2013 ESTIMATED CASH FLOW
Earnings before interest, taxes, DD&A, non-cash general and administrative expenses and exploration ("Adjusted EBITDAX") is expected to be $165 – $185 million for the year factoring in the Company's production forecasts, hedges and based on NYMEX pricing of $90.00 per barrel of oil (WTI) and $3.50 per Mcf of natural gas. Commodity price differentials were estimated at a $10.00 per barrel premium to WTI on oil and Henry Hub pricing less $0.24 per Mcf on natural gas.
Discretionary cash flow ("DCF"), defined as net cash provided by operating activities before changes in working capital is expected to be $125 – $140 million under the same production, hedging and commodity price assumptions.
Adjusted EBITDAX and DCF are non-GAAP financial measures. Please see "Other Information" below.
The Company exited 2012 with $95 million drawn on its senior credit facility with a current borrowing base of $210 million, providing approximately $115 million of liquidity at year-end. The Company expects its borrowing base will increase incrementally in 2013 due to continued oil volume production and reserve growth and assuming no change in the bank group's commodity price assumptions, with its first redetermination due in March. Based on estimated capital expenditures and cash flow for 2013, the Company expects to finance approximately 70% of its capital expenditure budget with cash flow from operations and the balance with borrowings under its senior credit facility. The Company may seek additional liquidity through the joint venture of its TMS acreage or other monetizations, and if completed, will consider acceleration of its Eagle Ford and/or TMS drilling program in the second half of the year.
Eagle Ford Shale
Average drilling days per well deceased by 40 percent sequentially in the quarter to 11 days for an average 6,000 foot lateral. Gross well costs for 2013 are projected to average $7.0 – $7.5 million for an average 6,000 foot lateral, which incorporates the lower well costs due to the faster drilling and cycle times achieved in the second half of 2012, as well as the reduced pressure pumping agreements in place for 2013. The Company currently plans to spud its initial Pearsall Shale test well in the first quarter.
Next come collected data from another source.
Calculated properties

Calculations on ordered CdIn<sub>1.5</sub>Ga<sub>0.5</sub>O<sub>4</sub> (space group R-3m) with MACE-MPA-0 (machine-learned potential) yield a Hill shear modulus of 46.41 GPa, a polycrystalline Young's modulus (Hill) of 124.5 GPa, an elastic tensor component C<sub>11</sub> of 210.0 GPa, an elastic tensor component C<sub>12</sub> of 105.3 GPa, an elastic tensor component C<sub>13</sub> of 86.22 GPa and an elastic tensor component C<sub>33</sub> of 207.0 GPa.
With MACE-MPA-0 (machine-learned potential), we obtain for NbSi<sub>3</sub>C<sub>4</sub> (space group P-4m2) a Hill shear modulus of 72.27 GPa, a polycrystalline Young's modulus (Hill) of 191.2 GPa, an elastic tensor component C<sub>11</sub> of 351.0 GPa, an elastic tensor component C<sub>12</sub> of 50.40 GPa, an elastic tensor component C<sub>13</sub> of 129.8 GPa and an elastic tensor component C<sub>33</sub> of 293.9 GPa.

Crystal	Space group	Method	Electronic density of states near the Fermi level (within about 0.4 eV) [states/eV per atom]
SbB5N6	Amm2	GFN1-xTB (tight binding)	0.289
ordered W0.5Mo0.5Al5	P312	DFT (r2SCAN)	0.167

According to RPA@r²SCAN, AgGaS2 in R3m has an E − E(P3m1) of 29.52 meV atom⁻¹.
Computed values

| Compound | Space group | Functional | Remark | Polycrystalline shear wave velocity [km s⁻¹] | θD from elastic constants [K] |
|---|---|---|---|---|---|
| Co2CrFe3O8 | R-3m | rigid-ion Morse (force field) | not the ground state | 3.685 | 563.6 |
{"formula": "Cs2SiF6", "sg": "Fm-3m", "xc": "GW (G0W0 from HSE06)", "computed E_gap [eV]": 11.63}
{"formula": "Hf2AlO", "sg": "P63/mmc", "xc": "MACE-MPA-0 (machine-learned potential)", "heat of formation [eV/atom]": -1.34}
{"formula": "LiAu₇", "sg": "I4/mmm", "xc": "PET-OMat-S (machine-learned potential)", "heat of formation [eV/atom]": -0.19}
{"formula": "Sn₂S₃Te", "sg": "P3m1", "case": "+1.5% [11̄00] uniaxial strain", "xc": "rev-vdW-DF2", "⟨ε_⊥⟩ [%]": -0.541}
{"formula": "PbPd₅As", "sg": "P4/mmm", "case": "lattice fixed to that of Pd₅PbP", "xc": "DFT-r2SCAN", "mean nearest-neighbor separation [Å]": 2.571, "average As-site bond length (8 nearest neighbors) [Å]": 2.475}
{"formula": "ZnMg₃O₄", "sg": "Pmmm", "case": "+1% (100) biaxial strain", "xc": "PET-OMat-S+D3(BJ) (machine-learned potential)", "E_strain [meV atom⁻¹]": 2.142, "half-trace of the in-plane stress tensor (compression negative) [GPa]": 3.577}
{"formula": "Ca2Pd6Ga", "sg": "C2/m", "case": "-1% uniaxial strain along [100]", "xc": "DFT-HSE06", "mean atomic volume [A^3/atom]": 18.2}
{"formula": "CuAgCa₂S₂F₂", "sg": "P4̄m2", "xc": "DFT-HSE06", "mean atomic volume [A^3/atom]": 16.4}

Calculated properties

Compound; Space group; Method; Remark; Result
WTaSi2; Pmc21; WC+SOC; -; electronic density of states near the Fermi level (within about 0.2 eV) 0.626 states/eV per atom
Sr2AlTaO6; C2/m; HSE06@PBE; -; calculated VBM–CBM gap 5.52 eV
CoMn; Pm-3m; MEAM (force field); without LO-TO splitting; top zone-centre optical mode 227 cm-1
Pb2GaVO6; P4/mmm; PBE; -; mean atomic volume 12.1 Å³/atom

bare Ru(0001) surface relative to amorphous HfO₂ with 6.7 OH nm⁻², initial uptake of dichlorobis(cyclopentadienyl)hafnium after the inhibitor bis(dimethylamino)dimethylsilane (100 Pa; a full layer wherever it stays), precursor at 10 Pa | transition-state theory on rev-vdW-DF2//r2SCAN+rVV10 (no better than guessing on published processes) (remark: this method missed its lab check on sticking probabilities; first steps on ideal surfaces, not a film's selectivity; one patch of a glass that a learned potential made; the limits are for a further step that takes 1 s or no time; this approach missed its lab check on selectivity; uptake on HfO2 is rough; uptake on Ru(0001) is rough) | lower bound on log10 of the ratio of uptake rates, Ru(0001) to HfO₂, at 150 °C 1.9 | lower bound on log10 of the ratio of uptake rates, Ru(0001) to HfO₂, at 250 °C 1.0 | lower bound on log10 of the ratio of uptake rates, Ru(0001) to HfO₂, at 350 °C 0.4 | upper end of the range of log10(rate on Ru(0001) / rate on HfO₂) for uptake at 150 °C 4.2 | upper end of the range of log10(rate on Ru(0001) / rate on HfO₂) for uptake at 250 °C 2.7 | upper end of the range of log10(rate on Ru(0001) / rate on HfO₂) for uptake at 350 °C 1.7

Calculated properties

When InGaO₃ in R3̄ is calculated with PW91, the directionally averaged hole effective mass (harmonic mean) is 1.806 m_e. We ran PBEsol on gamma-Si3N4 in Fd-3m (-1.5% biaxial strain in the (001) plane) (remark: doubtful) and found that its directionally averaged hole effective mass (harmonic mean) is 0.808 m_e. When Zn3Ga2O6 in R3m is calculated with PBE, the directionally averaged hole effective mass (harmonic mean) is 0.910 m_e. We ran LDA on AlGa₄BN₆ in P3m1 and found that its directionally averaged hole effective mass (harmonic mean) is 0.562 m_e. When ordered HfS₁.₅Se₀.₅ in P3m1 (at a pressure of 4 GPa) is calculated with optB88-vdW (remark: doubtful: the gap is so narrow that the bands may be inverted), the directionally averaged hole effective mass (harmonic mean) is 0.385 m_e. We ran PBE on tetragonal SrHfO₃ ((001) in-plane biaxial strain of -2.4%) (remark: doubtful) and found that its directionally averaged hole effective mass (harmonic mean) is 0.743 m_e and its energy difference ΔE with respect to the unstrained lattice is 15.94 meV/atom. When ScNbCl₈ in P2 is calculated with PBE (remark: doubtful), the directionally averaged hole effective mass (harmonic mean) is 2.231 m_e. When Sr₂TiSnO₆ in P4/mmm is calculated with LAK (remark: doubtful), the directionally averaged hole effective mass (harmonic mean) is 1.100 m_e. When HfSi₃O₈ in P3 (at the lattice parameters of GeSi₃O₈) is calculated with RPBE, the directionally averaged hole effective mass (harmonic mean) is 2.232 m_e. When Li₇TaO₆ in R3 is calculated with PBE, the directionally averaged hole effective mass (harmonic mean) is 1.175 m_e. We ran PW91 on ordered TiPtGe₀.₅Si₀.₅ in R3m ((112̄0) in-plane biaxial strain of -1%) and found that its directionally averaged hole effective mass (harmonic mean) is 0.753 m_e. When ordered Hf₀.₅Zr₀.₅GeO₄ in Pmm2 is calculated with LDA, the directionally averaged hole effective mass (harmonic mean) is 1.558 m_e. We ran PBE+D3(BJ) on ordered W₀.₅Mo₀.₅Se₁.₅Te₀.₅ in P3m1 ((0001) in-plane biaxial strain of -1.2%) and found that its directionally averaged hole effective mass (harmonic mean) is 1.321 m_e, its energy difference ΔE with respect to the unstrained lattice is 4.173 meV/atom and its mean in-plane normal stress in the tension-positive convention is -2.628 GPa. When ScGaGeSiO₇ in P1 ((001) in-plane biaxial strain of -2%) is calculated with r2SCAN, the directionally averaged hole effective mass (harmonic mean) is 1.749 m_e, the energy difference ΔE with respect to the unstrained lattice is 7.102 meV/atom and the mean in-plane normal stress in the tension-positive convention is -5.186 GPa. We ran r2SCAN+D4 on Cu2O in Pn-3m and found that its directionally averaged hole effective mass (harmonic mean) is 0.493 m_e. In experiments on it, the hole mass is 0.58 m_e (cuprite). We ran PBEsol on pyrochlore Lu2Ti2O7 in Fd-3m (at 8 GPa) (remark: doubtful) and found that its directionally averaged hole effective mass (harmonic mean) is 1.145 m_e.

Simulation summary

Mo2STe2Se (Pm) / r2SCAN-L (remark: doubtful: it includes the strain energy of another functional's geometry) / mixing energy relative to Mo$_2$STe$_3$ and Mo$_2$SSe$_3$ in the Pm structure: -33.53 meV per atom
formula & symmetry & functional & remark & electron effective mass m* [m_e] \\
\hline
InAl₃Ga₃P₄Sb₃ & #8 & r2SCAN & - & 0.36 \\
K₂AlH₅ & #123 & PBEsol & - & 0.47 \\
K₂CaI₄ & #12 & PBEsol & doubtful & 0.70 \\
LiCuIn2Te3Se & Cm & PBEsol & doubtful: the gap is so narrow that the bands may be inverted & 0.06 \\
Sr₂CP₂BrI & #8 & r2SCAN & - & 1.78 \\
YLiSe2 & P-3m1 & PBEsol & - & 0.50 \\
LaInSe2 & Pmn21 & optB88-vdW & - & 0.54 \\
ordered Cd₀.₅Mg₀.₅S₀.₇₅Te₀.₂₅ & #160 & r2SCAN & - & 0.19 \\
Ca2In2O5 & I-42m & HLE16 & - & 0.45 \\
YAl₂ScO₆ & #1 & PBEsol & - & 0.49 \\
Al5Sb3As2 & Cm & LDA & doubtful & 0.39 \\
Sr₂YAuO₆ & #225 & HSE06 & doubtful & 0.45 \\
LaRhTe & F-43m & PBEsol & - & 0.33 \\
CsZnSbBr₄Cl₂ & #5 & r2SCAN & - & 1.26 \\
AlAsSiS & #156 & HSE06+D3(BJ) & - & 0.45 \\
ordered Sr₀.₂₅Ba₀.₇₅S & #123 & r2SCAN & doubtful & 0.45 \\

Within HSE, Ga6AlInAs7Sb [Cm, no. 8] (-0.5% uniaxial strain along [001]) is found to have a calculated lowest direct band-gap energy E_dir of 1.079 eV.
Cu2MgCl4 [Aem2, no. 39] (at 2 GPa) was studied in TASK, where its calculated lowest direct band-gap energy E_dir equals 2.864 eV.
Within evGW0@r2SCAN, ScGaN2 [R-3m, no. 166] (on the lattice of InGaN2) is found to have a calculated lowest direct band-gap energy E_dir of 3.737 eV.
Within HSE06+D3, In5Ga3Te4Se4 [P3m1, no. 156] (-0.5% biaxial strain in the (0001) plane) is found to have a calculated lowest direct band-gap energy E_dir of 0.826 eV, an E_strain of 0.420 meV/atom and an average of the two in-plane principal stresses (tension taken as positive) of -0.510 GPa.
Within GW (G0W0 from r2SCAN), C8H7NO2 [P21] (at 1 GPa) is found to have a calculated lowest direct band-gap energy E_dir of 4.596 eV.
BaBe2CdB2O6F2 [P-3] (on the lattice of BaBe2ZnB2O6F2) was studied in DD-r2SCANH, where its calculated lowest direct band-gap energy E_dir equals 8.765 eV.
Within HSE, PbSnS2 [Amm2] (-1% biaxial strain in the (001) plane) (remark: doubtful: the k-points may have missed a band edge, or a crossing of bands) is found to have a calculated lowest direct band-gap energy E_dir of 1.516 eV.
Zr2PtS4Se2 [Cm] was studied in vdW-DF2, where its calculated lowest direct band-gap energy E_dir equals 0.989 eV.
Within HSE, LiSb3O4F2 [Amm2, no. 38] is found to have a calculated lowest direct band-gap energy E_dir of 3.723 eV.
Within HISS, C13H10N4O5 [C2, no. 5] is found to have a calculated lowest direct band-gap energy E_dir of 3.431 eV.
Within sX-LDA, C3I6 [P-1, no. 2] (on the lattice of C3Br6) is found to have a calculated lowest direct band-gap energy E_dir of 0.889 eV.
K2HfHF5 [Amm2, no. 38] (at 16 GPa) was studied in B3PW91, where its calculated lowest direct band-gap energy E_dir equals 7.668 eV and its optical transition energy (median) equals 15.26 eV.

Tuscaloosa Marine Shale ("TMS")
The Company was unable to repair the parted casing connection in the Denkmann 33H-1 (75% WI) and is currently working on plans to sidetrack the well at a later date. The Company has drilled its Crosby 12H-1 (50% WI) and is scheduled to commence fracking operations in January. The Crosby 12H-1 is an approximate 7,000 foot lateral with 23 planned frac stages. The Company has participated in the drilling of two non-operated wells, the Ash 31H-1 (12% WI) and Ash 31H-2 (12% WI), which are also expected to be fracked during January. The Ash 31H-1 is a 6,500 foot lateral and the Ash 31H-2 is currently drilling with a planned 7,000 foot lateral. Current plans for 2013 include participating as a non-operator in 4 – 6 gross (1.0 – 1.25 net) wells and drilling 2 – 4 gross (1.0 – 2.75 net) operated wells, with the potential to accelerate in the second half of the year.